As minister, I've often been baffled by how many measures and procedures, sometimes with the best of intentions, but concocted in narrow circles, have ended up completely different from what they were intended for, simply because those most concerned haven't been associated in the process.
More informed, less inclined to delegate, with stronger allegiances, citizens want to forge their own opinions and want to be more closely tied into the decisions that concern them, however with the condition that it won't be a waste of time. Most importantly, they don't accept any more that the offer of services takes so often so little into account their own needs and aspirations.
I think that there is a direct link between the quality of the democratic functioning in a country, and the efficiency of political action, that citizens have matured long ago and that they want to participate in the decisions that concern them.
For my part, I call participative democracy the effective possibility, for citizens, to orient directly the choices, including financial choices, and the public action. Whatever the form - participative budgets, scandinavian style consensus conferences, citizen juries, referenda - this requires a recognition in the expert capacity of citizens: not only in their experience, but also in their power to really influence the decisions that concern them.
James Madison argued in the Federalist Papers that a republic which contained representative democracy was best able to scale because of its representative nature. This stopped the complete paralysis of true democracy while avoiding the arbitrariness and alienation from autocracy.
Madison also lived in a time when much of the population was disenfranchised and there was distinct inequality in education. Today there is not much difference between the education of the Prime Minister of Australia and the average citizen. This is due to the democratisation of education.
Political parties or the gathering of factions and special interests are inevitable in a political system - especially when the modern state carries so much economic power through revenues, taxation and legislation.
But the political parties are minorities of absolute minorities anyway - despite the appearance of mainstream acceptance by elections and the discussions of the political media.
This leads to governments acting politically rather than for the common weal. An example of this is the American Congress between 2002 and 2006 which ran amok in spending. By comparison Australia in the same period has been far more measured in its budgets and actually paying off Australia's debt.
Another positive issue with direct participation of citizens was discovered in the
Citizen's Assembly for Electoral Reform in British Columbia.
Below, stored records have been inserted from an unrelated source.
DFT results

- ZrSeTe [P3m1]: WC density of states within about 0.2 eV of the Fermi energy 0.265 states/eV per atom, Fermi velocity averaged over the Fermi surface 4.274 10⁵ m/s
- TiCrH [Amm2]: PW91 density of states within about 0.2 eV of the Fermi energy 0.762 states/eV per atom, Fermi velocity averaged over the Fermi surface 3.506 10⁵ m/s
- HfTaSe<sub>4</sub> [P2/m], freestanding sheet, 3 layers: optB88-vdW density of states within about 0.2 eV of the Fermi energy 0.382 states/eV per atom
- molybdenum [Im-3m], (110)-oriented surface, 8.9 Å film: DFT (PBEsol) density of states within about 0.2 eV of the Fermi energy 0.972 states/eV per atom
- fcc cobalt metal, (111)-oriented surface, 10.2 Å film: DFT (PBE) density of states within about 0.2 eV of the Fermi energy 1.135 states/eV per atom, spin polarization ratio near the Fermi energy -73.77 %, largest local spin magnetic moment μ<sub>spin</sub> 1.765 μB
- MnP-type platinum monogermanide, (100)-oriented surface, 5.7 Å film: DFT (PBEsol) density of states within about 0.2 eV of the Fermi energy 0.582 states/eV per atom
- Ag<sub>2</sub>NiSn [Pmn2<sub>1</sub>], (100)-oriented surface, 9.1 Å film: r2SCAN meta-GGA density of states within about 0.2 eV of the Fermi energy 0.499 states/eV per atom
- anatase iridium(IV) oxide, (110)-oriented surface, 8.2 Å film: DFT-LDA density of states within about 0.2 eV of the Fermi energy 0.634 states/eV per atom
- ordered Hf<sub>0.25</sub>Ti<sub>0.75</sub>N [P4/mmm], (110)-oriented surface, 8.7 Å film: DFT (PBE) density of states within about 0.2 eV of the Fermi energy 0.506 states/eV per atom
- CaPd<sub>2</sub>As<sub>2</sub> [I4/mmm], (100)-oriented surface, 8.6 Å film: r2SCAN meta-GGA (remark: doubtful) density of states within about 0.2 eV of the Fermi energy 0.407 states/eV per atom
- VNbS<sub>4</sub> [Cmmm], (100)-oriented surface, 8.2 Å film: DFT (PBE) density of states within about 0.2 eV of the Fermi energy 0.891 states/eV per atom
- YCu [Pm-3m]: DFT (PBEsol) density of states within about 0.2 eV of the Fermi energy 0.567 states/eV per atom, Fermi velocity averaged over the Fermi surface 5.972 10⁵ m/s
- L12 Ni3Fe [Pm-3m], (111) surface, 8.1 Å film: DFT (PBEsol) density of states within about 0.2 eV of the Fermi energy 0.850 states/eV per atom, largest local spin magnetic moment μ<sub>spin</sub> 2.900 μB
- Ni2GeSi [Pmn21], (100) surface, 6.8 Å film: DFT (PBE) density of states within about 0.2 eV of the Fermi energy 0.451 states/eV per atom
- PtNi<sub>2</sub>CuAl<sub>6</sub> [P3m1], (11-20)-oriented surface, 8.2 Å film: DFT (PBEsol) density of states within about 0.2 eV of the Fermi energy 0.394 states/eV per atom
- IrSi2, (111) film, about 10 Å thick, with Al for the outermost Si: r2SCAN meta-GGA density of states within about 0.2 eV of the Fermi energy 0.380 states/eV per atom
- HfSn<sub>2</sub>, (0001) thin film, about 13 Å thick, with Sb for the outermost Sn: vdW-DF-C09 density of states within about 0.2 eV of the Fermi energy 0.688 states/eV per atom
- cupric selenide [P4/nmm], freestanding sheet, 4 layers: PBE+D3(BJ) density of states within about 0.2 eV of the Fermi energy 0.682 states/eV per atom
- NbSnS3Se [Cm], sheet, 2 layers: r2SCAN+D3(BJ) density of states within about 0.2 eV of the Fermi energy 0.169 states/eV per atom
- MoIr3 [Pm-3m]: LDA (VWN) density of states within about 0.2 eV of the Fermi energy 0.784 states/eV per atom, Fermi velocity averaged over the Fermi surface 4.688 10⁵ m/s
- Zr<sub>2</sub>NbN<sub>3</sub> [P-3m1], (10-10)-oriented surface, 8.3 Å film: DFT (PBEsol) density of states within about 0.2 eV of the Fermi energy 0.558 states/eV per atom
- MgAl, (11-20) thin film, about 9 Å thick ({110} on the underlying cubic axes): DFT (PBE) density of states within about 0.2 eV of the Fermi energy 0.413 states/eV per atom
- millerite (nickel sulphide) [R3m], (11-20)-oriented surface, 14.1 Å film: DFT (PBEsol) density of states within about 0.2 eV of the Fermi energy 0.424 states/eV per atom
- TaWN<sub>2</sub> [P-6m2], (11-20)-oriented surface, 4.4 Å film: DFT-LDA density of states within about 0.2 eV of the Fermi energy 0.815 states/eV per atom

Here it was found that voters trusted the referendum put forward more than if politicians had done so. There is higher trust in citizen bodies than political ones.
Direct democracy and citizen bodies entering politics do not mean that representative democracy has failed, that politicians will no longer be political specialists or that politics has failed. It does mean that where citizen bodies provide superior outcomes to political machines, special interests and bureaucracy then they should be used. A great example of this is in the judicial system where juries are an old, old technology.
Royal continues discussing citizen juries for purposes outside of the judicial system;
In general, these are ordinary questions. For example, in the region of Ile-de-France, there is a so called "observatoire des Engagements", which corresponds to this idea of citizen jury chosen randomly for two years, evaluating if the public policies that are being put in place correspond to the promises and expectations. It's the president of the region himself who decided to create this. So it's the elected officials themselves who, to have better light on their decisions, decide to bring directly into this discussion the citizens, who normally are the furthest away from the institutions.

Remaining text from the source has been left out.